To a linguist, a phrase is more than just a sequence of words. To be a phrase, a group of words has to come together to play a specific role in the sentence. That group of words can be moved together or replaced as a whole, and the sentence should remain fluent and grammatical.
Consider the sentence
I want to find a new hybrid automobile with Bluetooth.
This sentence contains the noun phrase: "a new hybrid automobile with Bluetooth". How do we know that this is a phrase? We can rewrite the sentence (somewhat poetically) by moving that whole phrase to the front:
A new hybrid automobile with Bluetooth I want to find.
Or we could replace that phrase with a phrase of similar function and meaning, like "a fancy new car":
I want to find a fancy new car.
If instead we picked different subset of words, these replacement tasks would lead to strange or unreadable sentences. Consider what happens when we move "find a new" to the front:
Find a new I want to hybrid automobile with Bluetooth.
The results is very difficult to read and understand.
The goal of a parser is to find all such phrases. Interestingly, in natural language, the phrases tend to be nested inside one another. A natural representation of these phrases is a tree, such as the following:
In this tree, the branches marked "NP" are noun phrases. There are several such phrases: I, a new hybrid automobile, Bluetooth, and a new hybrid automobile with Bluetooth.
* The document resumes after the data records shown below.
Calculated properties

## Ba₂Ag₄InPb₃ (P4̄m2)
vdW-DF-cx results
computed E_g: 0.00 eV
First-principles data

PBEsol run on Ba4SbBiO [No. 107] finished: me* = 0.16 m0
PET-MAD-S 1.6 (machine-learned potential) run on SrCaAu2Zn intermetallic [No. 44] (remark: without LO-TO splitting) finished: ω_max(Γ) = 162 cm^-1
HSE06+BSE run on scandium hafnium oxide Sc2HfO5 [No. 15] finished: binding energy of the lowest zero-momentum exciton = 0.658 eV, E_opt (first bright exciton) = 5.433 eV, real part of the complex refractive index at 589 nm with excitonic effects = 2.127
rVV10 run on AgCaSI [No. 166] finished: frequency of the lowest Γ-point optical mode (negative values denote imaginary frequencies) = 32.71 cm^-1
LDA run on AgGaSeTe [I212121] (remark: doubtful: it includes the strain energy of another functional's geometry) finished: ΔHf = -0.3 eV/atom
BEEF-vdW run on Ca3AlGa2Si2TaO14 [No. 5] (remark: doubtful) finished: harmonic mean of the directional hole effective masses = 3.756 m0
PET-OMAD-S (machine-learned potential) run on VRhSn intermetallic [No. 216] finished: average volume per atom = 18 Å³ per atom
r²SCAN-L run on gold silicide Au3Si [No. 47] finished: DOS near EF (about ±0.2 eV) = 0.296 states/eV per atom, Fermi-surface average of vF = 9.778 10⁵ m/s
r2SCAN run on Rb3RhH6 [Fm-3m], -2.4% uniaxial strain along [110], other dimensions held finished: strain energy = 1.404 meV per atom, applied uniaxial stress (σ > 0 for tension) = -1.172 GPa
SevenNet-l3i5+D3(BJ) (machine-learned potential) run on thionyl chloride [No. 11] finished: VRH shear modulus G = 3.74 GPa, Young's modulus (Voigt–Reuss–Hill average) = 9.78 GPa, νH = 0.307
HSE06 run on SnPbGeTe3 [Cc] finished: ΔHf = -0.2 eV/atom
GLLB-SC run on CaTlSCl [R3m] finished: computed band gap = 4.4 eV
PBEsol run on Ba2HFI2 [No. 115] finished: elastic stiffness c33 = 36.89 GPa, elastic stiffness c44 = 20.34 GPa, νH = 0.270, polycrystalline longitudinal sound velocity = 3.183 km s⁻¹, polycrystalline transverse sound velocity = 1.787 km s⁻¹, θD from the mean sound velocity = 196.2 K
PET-MAD-S 1.6 (machine-learned potential) run on ScAu4Sn intermetallic [No. 216] finished: νH = 0.435
PET-MAD-S 1.6 (machine-learned potential) run on GaNa4I2Cl3 [No. 8] finished: average volume per atom = 27 Å³ per atom
LDA run on Te4Sb3AsI4 [Cm] finished: ΔHf = -0.4 eV/atom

Rb4HI2Cl (Cmmm) by DFT-PBEsol (remark: doubtful: the cell and its end members may not have kept one structure) → enthalpy of mixing ΔH_mix from the Cmmm end members Rb4HCl3 and Rb4HI3 38.16 meV per atom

r²SCAN+SOC gives Ta5C2Ge2Sn (space group R3m) a formation energy of 0.2 eV per atom.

First-principles data

## Cd2 K2 O3 (P21/c, #14)
DFT-r2SCAN results
hole mass (along b): 1.1 m_e
hole mass (at 9° from the normal to the bc plane): 1.4 m_e
hole mass (at 9° from c): 3.3 m_e

## La3 Mg1 S8 Y3 (R-3m, #166)
DFT-HSE06 results
calculated band gap: 0.00 eV

## Fr2 O3 Os1 (P63/mmc, #194)
r2SCAN+rVV10 results
calculated band gap: 1.89 eV

## Hf4 Rh3 Zn1 (I4/mmm, #139)
DFT-r2SCAN results
remark: metallic, and in good metals electrons carry most of the heat
bulk over shear modulus: 3.36
longitudinal sound speed: 4.03 km/s
transverse sound speed: 1.86 km/s
mean sound speed: 2.10 km/s
Debye temperature: 240 K
minimum lattice thermal conductivity: 0.64 W/(m K)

|ADJP||Adjective Phrase||"so rude"|
|ADVP||Adverb Phrase||"clear through"|
|CONJP||Conjunction Phrase||"as well as"|
|FRAG||Fragment, used for incomplete or fragmentary inputs||"Highly recommended..."|
|LST||List marker, including punctuation||"#4)"|
|NAC||Not A Constituent, used to indicate scoping of a non-constituent phrase||"and for a good deal" in "you get things and for a good deal"|
|NP||Noun Phrase||"a tasty potato pancake"|
|NX||Used within certain complex NPs to mark the head|
|PP||Prepositional Phrase||"in the pool"|
|PRT||Particle||"out" in "ripped out"|
|QP||Quantity Phrase (i.e., complex measure/amount) within a Noun Phrase||"around $75"|
|RRC||Reduced Relative Clause.||"still unresolved" in "many issues still unresolved"|
|S||Sentence or clause.||"This is a sentence."|
|SBAR||Subordinate clause, often introduced by a subordinating conjunction||"as I left" in "I looked around as I left."|
|SBARQ||Direct question introduced by a wh-word or -phrase||"What was the point?"|
|SINV||Inverted declarative sentence||"At no time were they aware." (note how the normal subject "they" was moved to after the verb "were")|
|SQ||Inverted yes/no question, or main clause of a wh- question||"Did they get the car?"|
|UCP||Unlike Coordinated Phrase||"small and with bugs" (note how an adjective and a preposition phrase are conjoined with "and")|
|VP||Verb Phrase||"ran into the woods"|
|WHADJP||Wh-adjective Phrase||"how uncomfortable"|
|WHNP||Wh-noun Phrase||"which potato", "how much soup"|
|WHPP||Wh-prepositional Phrase||"in which country"|
|X||Unknown, uncertain, or unbracketable.||first "the" in "the... the soup"|
Trees here use the S-expressions from the Penn Treebank.